From left: Paul A. Slough; Dustin L. Heard; Evan S. Liberty; Nicholas A. Slatten. (Photos by AP)

A federal appeals court in the United States has overturned lengthy prison sentences for three former Blackwater Worldwide mercenaries and ordered a new trial for a fourth involved in the 2007 killings of more than a dozen of unarmed Iraqi civilians, including women and children.

The Blackwater employees had been charged with killing 14 Iraqi civilians and wounding 18 others using gunfire and grenades at a busy Baghdad intersection on September 16, 2007. An FBI agent once described the atrocity as the “My Lai massacre of Iraq.”

Three mercenaries Dustin L. Heard, Evan S. Liberty and Paul A. Slough were convicted in 2014 of manslaughter and attempted manslaughter and using a machine gun – a military weapon -- to carry out an atrocity. 

They were sentenced to 30 years in prison.

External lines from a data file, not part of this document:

Relaxed structures: K2PdF3Cl

In K2PdF3Cl, one Pd atom in 4 was replaced by Cu, Ag or In. All runs used one cell of 28 atoms, in which the atoms and the lattice relaxed.

Cu substituting for Pd in K2PdF3Cl (Amm2), 1 in 4, spin-polarized, relaxed in HSE06:
{"group": "Imm2", "cell": {"a": 9.739, "b": 14.569, "c": 8.162}, "sites": [["Cl", "2a", 0, 0, 0.5476], ["Cl", "2b", 0, 0.5, 0.5497], ["Cl", "4d", 0, 0.25, 0.5485], ["Cu", "2a", 0, 0, 0.2746], ["F", "2a", 0, 0, 0.042], ["F", "2b", 0, 0.5, 0.0273], ["F", "4c", 0.1932, 0, 0.2653], ["F", "4c", 0.2016, 0.5, 0.2661], ["F", "4d", 0, 0.2497, 0.0269], ["F", "8e", 0.2014, 0.2499, 0.2655], ["K", "8e", 0.2167, 0.1239, 0.9972], ["K", "8e", 0.2184, 0.376, 0.9959], ["Pd", "2b", 0, 0.5, 0.2725], ["Pd", "4d", 0, 0.2502, 0.2717]]}

Cu substituting for Pd in K2PdF3Cl (Amm2), 1 in 4, spin-polarized, relaxed in PBEsol:
{"group": "Imm2", "cell": {"a": 9.538, "b": 14.308, "c": 8.045}, "sites": [["Cl", "2a", 0, 0, 0.5472], ["Cl", "2b", 0, 0.5, 0.5508], ["Cl", "4d", 0, 0.2501, 0.5501], ["Cu", "2a", 0, 0, 0.2744], ["F", "2a", 0, 0, 0.0381], ["F", "2b", 0, 0.5, 0.0228], ["F", "4c", 0.1977, 0, 0.2645], ["F", "4c", 0.2061, 0.5, 0.265], ["F", "4d", 0, 0.2502, 0.0228], ["F", "8e", 0.2059, 0.2503, 0.2648], ["K", "8e", 0.2176, 0.1239, 0.0003], ["K", "8e", 0.2192, 0.3759, 0.9981], ["Pd", "2b", 0, 0.5, 0.2717], ["Pd", "4d", 0, 0.2507, 0.2713]]}

Cu substituting for Pd in K2PdF3Cl (Amm2), 1 in 4, spin-polarized, relaxed in r2SCAN:
{"group": "Imm2", "cell": {"a": 9.659, "b": 14.292, "c": 7.965}, "sites": [["Cl", "2a", 0, 0, 0.554], ["Cl", "2b", 0, 0.5, 0.5576], ["Cl", "4d", 0, 0.2502, 0.5564], ["Cu", "2a", 0, 0, 0.2758], ["F", "2a", 0, 0, 0.0375], ["F", "2b", 0, 0.5, 0.0206], ["F", "4c", 0.1946, 0, 0.2646], ["F", "4c", 0.2042, 0.5, 0.2647], ["F", "4d", 0, 0.2502, 0.0202], ["F", "8e", 0.204, 0.2503, 0.2643], ["K", "8e", 0.2152, 0.124, 0.9977], ["K", "8e", 0.2171, 0.3759, 0.9959], ["Pd", "2b", 0, 0.5, 0.2728], ["Pd", "4d", 0, 0.2505, 0.272]]}

Ag substituting for Pd in K2PdF3Cl (Amm2), 1 in 4, spin-polarized, relaxed in HSE06:
{"group": "Imm2", "cell": {"a": 9.821, "b": 14.541, "c": 8.207}, "sites": [["Ag", "2a", 0, 0, 0.2821], ["Cl", "2a", 0, 0, 0.569], ["Cl", "2b", 0, 0.5, 0.5463], ["Cl", "4d", 0, 0.2485, 0.5459], ["F", "2a", 0, 0, 0.0272], ["F", "2b", 0, 0.5, 0.0275], ["F", "4c", 0.1998, 0.5, 0.2649], ["F", "4c", 0.211, 0, 0.2688], ["F", "4d", 0, 0.2487, 0.0272], ["F", "8e", 0.1998, 0.2487, 0.2647], ["K", "8e", 0.2145, 0.3751, 0.9965], ["K", "8e", 0.2181, 0.1237, 0.9954], ["Pd", "2b", 0, 0.5, 0.2712], ["Pd", "4d", 0, 0.2486, 0.2708]]}

Ag substituting for Pd in K2PdF3Cl (Amm2), 1 in 4, spin-polarized, relaxed in PBEsol:
{"group": "Imm2", "cell": {"a": 9.629, "b": 14.265, "c": 8.091}, "sites": [["Ag", "2a", 0, 0, 0.281], ["Cl", "2a", 0, 0, 0.5701], ["Cl", "2b", 0, 0.5, 0.5476], ["Cl", "4d", 0, 0.2485, 0.5475], ["F", "2a", 0, 0, 0.0227], ["F", "2b", 0, 0.5, 0.0233], ["F", "4c", 0.2041, 0.5, 0.264], ["F", "4c", 0.2163, 0, 0.2661], ["F", "4d", 0, 0.2485, 0.0233], ["F", "8e", 0.2041, 0.2486, 0.2642], ["K", "8e", 0.2159, 0.3753, 0.999], ["K", "8e", 0.2192, 0.1236, 0.9986], ["Pd", "2b", 0, 0.5, 0.2706], ["Pd", "4d", 0, 0.2484, 0.2705]]}

Ag substituting for Pd in K2PdF3Cl (Amm2), 1 in 4, spin-polarized, relaxed in r2SCAN:
{"group": "Imm2", "cell": {"a": 9.746, "b": 14.239, "c": 8.018}, "sites": [["Ag", "2a", 0, 0, 0.2835], ["Cl", "2a", 0, 0, 0.5785], ["Cl", "2b", 0, 0.5, 0.5532], ["Cl", "4d", 0, 0.2488, 0.5535], ["F", "2a", 0, 0, 0.0216], ["F", "2b", 0, 0.5, 0.0206], ["F", "4c", 0.2023, 0.5, 0.2631], ["F", "4c", 0.2137, 0, 0.2664], ["F", "4d", 0, 0.2485, 0.021], ["F", "8e", 0.2023, 0.2488, 0.2637], ["K", "8e", 0.2138, 0.3751, 0.9974], ["K", "8e", 0.2166, 0.1235, 0.9954], ["Pd", "2b", 0, 0.5, 0.271], ["Pd", "4d", 0, 0.2485, 0.2712]]}

In substituting for Pd in K2PdF3Cl (Amm2), 1 in 4, spin-polarized, relaxed in HSE06:
28
Lattice="0.0052 0 -7.5143 -7.337 5.2593 -3.755 7.3422 5.2593 -3.7593" pbc="T T T"
F -1.776 8.545 -13.024
F 2.207 8.478 -12.842
K 3.962 7.112 -11.551
K -3.506 7.372 -11.461
K 0.091 7.29 -11.395
F 2.168 5.258 -11.094
F 5.955 5.258 -11.113
F -5.266 5.258 -10.828
F -1.75 3.107 -9.322
F -1.75 7.409 -9.322
F 1.839 3.288 -9.221
Pd -2.082 5.258 -9.199
Pd 5.486 5.258 -9.17
F 1.839 7.228 -9.221
Pd 1.763 5.258 -9.139
In -4.843 5.258 -8.786
K 0.148 2.108 -7.667
K 0.148 8.408 -7.667
Cl -6.562 5.258 -7.074
Cl 4.664 5.258 -7.051
Cl -3.028 5.258 -6.972
Cl 0.988 5.258 -6.994
F -1.781 1.971 -5.51
F 2.202 2.039 -5.328
K 3.957 3.404 -4.037
K -3.511 3.144 -3.946
K 0.086 3.226 -3.881
F -1.659 5.258 -3.778

In substituting for Pd in K2PdF3Cl (Amm2), 1 in 4, spin-polarized, relaxed in PBEsol:
28
Lattice="0.0291 0 -7.5413 -7.151 5.1283 -3.7449 7.18 5.1283 -3.7964" pbc="T T T"
F -1.695 8.283 -13.076
F 2.11 8.207 -12.977
K 3.835 6.996 -11.519
K 0.091 7.169 -11.389
K -3.43 7.258 -11.439
F -1.662 5.127 -11.259
F 2.039 5.127 -11.215
F 5.769 5.127 -11.206
F -5.154 5.127 -10.934
F -1.686 2.99 -9.331
F 1.832 3.158 -9.311
F 1.832 7.096 -9.311
F -1.686 7.264 -9.331
Pd -2.022 5.127 -9.199
Pd 1.766 5.127 -9.232
Pd 5.387 5.127 -9.24
In -4.656 5.127 -8.89
K 0.167 2.083 -7.63
K 0.167 8.172 -7.63
Cl -6.225 5.127 -7.052
Cl 1.192 5.127 -7.055
Cl 4.752 5.127 -7.084
Cl -2.715 5.127 -6.979
F -1.724 1.971 -5.535
F 2.081 2.047 -5.436
K 3.806 3.258 -3.978
K -3.459 2.997 -3.898
K 0.062 3.085 -3.848

In substituting for Pd in K2PdF3Cl (Amm2), 1 in 4, spin-polarized, relaxed in r2SCAN:
28
Lattice="0.01 0 -7.3498 -7.1828 5.2223 -3.6681 7.1928 5.2223 -3.6817" pbc="T T T"
F -1.727 8.463 -12.736
F 2.137 8.403 -12.605
K 3.867 7.06 -11.283
K 0.101 7.233 -11.171
K -3.444 7.299 -11.217
F 2.069 5.221 -10.94
F 5.826 5.221 -10.908
F -5.18 5.221 -10.646
F -1.688 3.084 -9.109
F 1.824 3.243 -9.064
F 1.824 7.199 -9.064
F -1.688 7.358 -9.109
Pd 1.727 5.221 -8.966
Pd 5.366 5.221 -8.956
Pd -2.012 5.221 -8.949
In -4.703 5.221 -8.602
K 0.176 2.073 -7.468
K 0.176 8.369 -7.468
Cl -6.41 5.221 -6.871
Cl 0.988 5.221 -6.802
Cl 4.557 5.221 -6.826
Cl -2.882 5.221 -6.702
F -1.737 1.979 -5.386
F 2.127 2.04 -5.255
K -3.454 3.144 -3.867
K 3.857 3.382 -3.933
K 0.091 3.21 -3.822
F -1.648 5.221 -3.688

They received the enhanced penalty because they were also convicted of using military firearms while committing a felony.

A fourth mercenary, Nicholas A. Slatten, was convicted of murder and received a life sentence.

On Friday, the three-judge panel of the US Court of Appeals for the District of Columbia Circuit ruled that the trial court “abused its discretion” in not allowing Slatten to be tried separately from his three co-defendants, despite the fact that Slatten fired the first shots in the massacre.

The court also found that the 30-year terms of the three other convicts violated the constitutional prohibition against “cruel and unusual punishment.”

“We are gratified that the Court recognized the gross injustice of the 30-year mandatory minimum sentences,” Heard’s attorney, David Schertler, said in a statement. Attorneys for the three other men refused to respond to the ruling.

An Iraqi traffic policeman inspects a car destroyed in an incident involving a Blackwater security detail in Baghdad's Nisoor Square in September 2007. (Photo by AP) 

A large number of Iraqi witnesses had testified in the case in what the Justice Department said was likely to be "the largest group of foreign witnesses ever to travel to the United States for a criminal trial."

Blackwater Worldwide, which is now known as Academi and is based in McLean, Virginia, is the most notorious private security firm that had operated in Iraq.

Many Iraqis believe the US military allowed Blackwater mercenaries to commit numerous war crimes against their compatriots with impunity.